Statement for the Record | Living Up to America’s Promise: The Need to Bolster the U.S. Refugee Admissions Program

Statement for the Record 

Senate Judiciary Committee Hearing
Living Up to America’s Promise: The Need to Bolster the U.S. Refugee Admissions Program
March 22, 2023

Dr. Yael Schacher

Refugees International

Thank you for the opportunity to submit a statement for this timely hearing.

Refugees International is a non-profit, non-governmental organization that advocates for lifesaving assistance, human rights, and protection for displaced people and promotes solutions to displacement crises. We conduct fact-finding research and report on the circumstances of displaced populations globally. We do not accept any government or United Nations funding to ensure that our advocacy is impartial and independent. Refugees International strongly advocates for robust domestic resettlement as well as access to asylum in the United States.

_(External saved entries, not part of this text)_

{"compound": "clean α-Al2O3(0001)", "system": "N atom (bonded to N and O) of intact adsorbed N2O, surface coverage 0.73 nm⁻²", "method": "r2SCAN+rVV10", "bond length N-N [Å]": 1.11, "bond length N-O [Å]": 1.20, "height above the adsorbate-free surface's top heavy atom [Å]": 2.5}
First-principles data

| Compound | Space group | Functional | Result | experiment |
|---|---|---|---|---|
| magnesium metaphosphate | C2/c, monoclinic | HSE06 | theoretical direct band gap 7.89 eV; mass density 2.95 g cm⁻³; energy relative to the most stable decomposition products -33 meV atom⁻¹ | MgP2O6 (amorphous): density = 2.43 g/cm³ (melt-quenched glass) |
| LaIn7Ga24O48 | Cm, monoclinic | B3LYP | total magnetic moment per atom 0.0 μ_B/atom | - |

Computed values

We ran GGA-PBEsol on Bi1 Na1 O6 Zr2 [No. 146] (ε_biax = +2% in the (10-10) plane) and found that its static dielectric constant ε0 is 35.6.
When Ce1 O3 Sr1 [No. 156] ((0001) biaxial strain, ε∥ = -4.5%, ε⊥ = 0) is calculated with GGA-PBE, the static dielectric constant ε0 is 18.9.
When As1 Na3 S4 [No. 215] is calculated with GGA-PBEsol, the static dielectric constant ε0 is 3.2.
We ran LDA on ordered Hf0.25Zr0.75O2 [No. 21] and found that its static dielectric constant ε0 is 14.0.
We ran GGA-PBE on ScAlN2 [P3m1] (+3% biaxial strain in the (0001) plane) and found that its static dielectric constant ε0 is 13.0.
When Al1 B2 Ga1 N4 [No. 8] (-1.5% uniaxial strain parallel to [001]) is calculated with GGA-PBEsol, the static dielectric constant ε0 is 10.4.
We ran GGA-PBE on ordered Ge0.5Si0.5C [No. 115] and found that its static dielectric constant ε0 is 10.8.
When F6 Ge1 K1 Na1 [No. 216] is calculated with GGA-PBEsol, the static dielectric constant ε0 is 5.2.
We ran GGA-PBEsol on F2 H1 Na1 [No. 166] (under uniaxial strain of -3.6% in the [0001] direction, other dimensions fixed) and found that its static dielectric constant ε0 is 3.9.
When Cd1 Cs2 O6 Se2 [No. 166] (at the lattice parameters of Rb2CdSe2O6) is calculated with LDA, the static dielectric constant ε0 is 7.3.
When antifluorite Na2Se [Fm-3m] (-1% uniaxial strain along [001]) is calculated with GGA-PBE, the static dielectric constant ε0 is 7.2.
When Al1 B3 N4 [No. 160] (P = 4.5 GPa) is calculated with GGA-PBE, the static dielectric constant ε0 is 8.6.
When Cd1 K4 P2 [No. 166] (+0.8% uniaxial strain parallel to [11-20]) is calculated with r²SCAN (remark: doubtful), the static dielectric constant ε0 is 7.9.
When O2 Se1 Y2 [No. 164] is calculated with GGA-PBE, the static dielectric constant ε0 is 14.9.
We ran PBE+D3(BJ) on S2 Se4 Sn3 [No. 146] (P = 0.5 GPa) (remark: doubtful) and found that its static dielectric constant ε0 is 20.2.
We ran GGA-PBEsol on MgZn3O4 [P3m1] (-3% uniaxial strain along [0001], other dimensions held) (remark: doubtful) and found that its static dielectric constant ε0 is 8.4.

DFT results

CdZn₄S₂Se₃ (R3m, #160) by r2SCAN-L → average volume per atom 22.7 A^3/atom
CaNiMnGe₂ (I4̄m2, #119) by GGA-PBEsol → average volume per atom 16.4 A^3/atom
In₅P₂As₃ (Cm, #8), P = 6 GPa by r²SCAN → average volume per atom 25.2 A^3/atom
Mg₂PtPd (P4/mmm, #123) by r²SCAN → average volume per atom 15.5 A^3/atom
CaTiCu₂Ge (I4̄m2, #119) by HSE → average volume per atom 17.9 A^3/atom
Y₃AgZn₂ (P4/mmm, #123) by r2SCAN+SOC → average volume per atom 23.0 A^3/atom
AlB2-type VB2 (P6/mmm) by HISS+SOC → average volume per atom 7.5 A^3/atom; vs experiment: volume = 7.82 Å³/atom (diffraction)
In₃Al₂GaSb₆ (P31m, #157), ε_biax = +1.5% in the (0001) plane by SevenNet-0 (machine-learned potential) → average volume per atom 33.8 A^3/atom
Zn₃In₃As₂PTe₃ (Cm, #8) by MACE-MPA-0+D3(BJ) (machine-learned potential) → average volume per atom 28.0 A^3/atom
KGaO2 (Pna21) by HISS → average volume per atom 15.3 A^3/atom; vs experiment: KGaO2 (Pbca): volume = 15.07 Å³/atom (diffraction)
InScCu2O2Te2 (P4mm) by HSE → average volume per atom 17.6 A^3/atom
h-ditungsten trinitride by rVV10 → average volume per atom 11.5 A^3/atom
VAu (P4/nmm, #129) by LAK → average volume per atom 16.4 A^3/atom
Ta₃Mo₃Sb₂ (R32, #155) by GGA-PBEsol → average volume per atom 17.0 A^3/atom
CaAu₂AgZn₂ (P3̄m1, #164) by BEEF-vdW → average volume per atom 20.4 A^3/atom
rutile GeO2 (P42/mnm), +1% uniaxial strain along [001] by r²SCAN → average volume per atom 9.4 A^3/atom; vs experiment: unstrained GeO2 (P42/mnm): volume = 9.26 Å³/atom (diffraction)
CaIrSn (P4/nmm, #129), P = 6 GPa by rev-vdW-DF2 → average volume per atom 21.8 A^3/atom
MgHgS2 (R3m), at 1 GPa by GGA-PBEsol → average volume per atom 23.6 A^3/atom
BaCaCu₂P₂ (P3̄m1, #164) by r2SCAN-L → average volume per atom 20.6 A^3/atom
GaAlO₃ (R3c, #161) by GGA-PBEsol → average volume per atom 9.1 A^3/atom
ScNbAl4 (F-43m) by rSCAN → average volume per atom 16.7 A^3/atom
Sr₂Cr₃As₂O₂ (I4̄m2, #119), P = 4 GPa by MACE-MPA-0 (machine-learned potential) → average volume per atom 16.6 A^3/atom
CaIn₂PbBr₆ (R3, #146) by PET-OMat-S (machine-learned potential) → average volume per atom 38.1 A^3/atom
Li₂MgCdAs₂ (P4̄m2, #115) by MACE-MPA-0 (machine-learned potential) → average volume per atom 20.6 A^3/atom
In₃BAsSb₃ (R3m, #160) by r2SCAN+SOC → average volume per atom 29.2 A^3/atom
Ti4V2CN (P-3m1) by r²SCAN → average volume per atom 13.0 A^3/atom
HfZr₃Pt₂ (P4mm, #99) by r²SCAN → average volume per atom 19.8 A^3/atom
KAlTe₂ (I4/mcm, #140) by GGA-PBEsol → average volume per atom 30.9 A^3/atom
CdHg5S4Te2 (P3m1), +1% uniaxial strain along [11-20] by HISS → average volume per atom 28.3 A^3/atom
Mg2CuGaSe4 (I-42m) by PET-OMAD-S (machine-learned potential) → average volume per atom 23.7 A^3/atom
HgZn₂SSe₂ (Cm, #8) by Stillinger-Weber (force field) → average volume per atom 23.5 A^3/atom
Pb₅Si₃ (P4̄3m, #215) by r²SCAN → average volume per atom 32.7 A^3/atom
Simulation summary

DFT (r2SCAN) predicts that SrLa3Cu4O12 [Im-3] has a density ρ of 6.98 g cm⁻³, an E_coh of 5.26 eV atom⁻¹ and a DOS(EF) of 0.196 per eV per atom.
DFT-PBE predicts that NiPdPt [Pmmm] has a maximum atomic magnetic moment μ_max of 0.86 μ_B, a saturation magnetic polarisation Js of 0.40 T, an absolute spin polarisation at the Fermi level of 60 % and a ferromagnetic stabilization energy relative to the lowest competing magnetic order of 54 meV per magnetic atom.
DFT (r2SCAN) gives NbMoO5 [P-1] a maximum atomic magnetic moment μ_max of 0.39 μ_B and a saturation magnetic polarisation Js of 0.12 T.
DFT-PBE predicts that RhSb2 [Pnnm] has a theoretical Eg of 0.00 eV.
DFT (r2SCAN) predicts that ordered VSe0.25S0.75 [Pmm2] has a ΔEf of -1.24 eV atom⁻¹.
DFT (r2SCAN) predicts that Fe2CoAs [F-43m] has a density ρ of 8.77 g cm⁻³, a decomposition energy ΔEd (compound minus competing phases) of 167 meV per atom, an E_coh of 4.25 eV atom⁻¹ and a DOS(EF) of 0.34 per eV per atom.
derived from the filling of voids (a learned potential's choice of filling) gives Y4Ga3 [P4/mmm] (element: Li) a theoretical specific capacity for lithium insertion of 47 mAh/g.
rev-vdW-DF2 predicts that As2O2S [Pmn21] has a volume per atom of 18.7 Å3/atom.
DFT (r2SCAN) gives K2NaAuH5 [I4/mcm] a density ρ of 3.28 g cm⁻³, an E_coh of 2.14 eV atom⁻¹ and a DOS(EF) of 0.163 per eV per atom.
DFT (r2SCAN) predicts that NaSr4Sb3O12 [P21/c] has a theoretical Eg of 3.06 eV.
r2SCAN+rVV10 predicts that SnCl2 [P21/c] has a frequency of the lowest Γ-point optical mode of 32 cm-1 and a highest zone-centre vibrational frequency including the LO shift of 269 cm-1.
PBEsol+DMFT at 600 K, paramagnetic gives LiNbO3-type FeScO3 [R3c] (double counting: following, kelvin: 600) a DMFT gap in the paramagnetic phase of 3.6 eV, a largest screened local moment along one axis from paramagnetic DMFT of 4.7 μ_B and a maximum DMFT instantaneous local moment √⟨m_z²⟩ of 4.72 μ_B.
As measured, Ho2O3 (Ia-3) has a density of 8.41 g/cm³. optB86b-vdW gives Ho2O3 [R-3c] a density ρ of 8.80 g cm⁻³.
DFT (r2SCAN) predicts that SrTiF6 [R-3] has a density ρ of 2.82 g cm⁻³ and an E_coh of 5.38 eV atom⁻¹.
DFT (r2SCAN) predicts that LiCu5Si2 [Pmm2] has a ΔEf of -0.12 eV atom⁻¹.
r2SCAN+rVV10 gives FeZrO3 [R-3] a density ρ of 5.58 g cm⁻³, a decomposition energy ΔEd (compound minus competing phases) of 178 meV per atom and an E_coh of 6.58 eV atom⁻¹.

The U.S. Refugee Admissions Program (USRAP) provides a critical pathway to permanent status in the United States to forcibly displaced people who remain in danger even after fleeing their homes. The United States and other countries around the world are not doing enough to resettle this tiny fraction of forcibly displaced people worldwide, estimated by the United Nations High Commissioner for Refugees to be about 2 million refugees in 2023. The Biden administration resettled just over 25,000 refugees in Fiscal Year 2022, despite a Presidential Determination of 125,000. The United States simply must do better—not only because refugee resettlement is a proud national tradition and a critical component of global humanitarian leadership, but also because it greatly benefits U.S. communities who welcome refugees.  

Simply put: the administration, with the support of Congress, should be using refugee resettlement for many more people. Where it cannot, it should be providing more support to refugees where they are and using parole to ensure pathways to protection for those who need it. 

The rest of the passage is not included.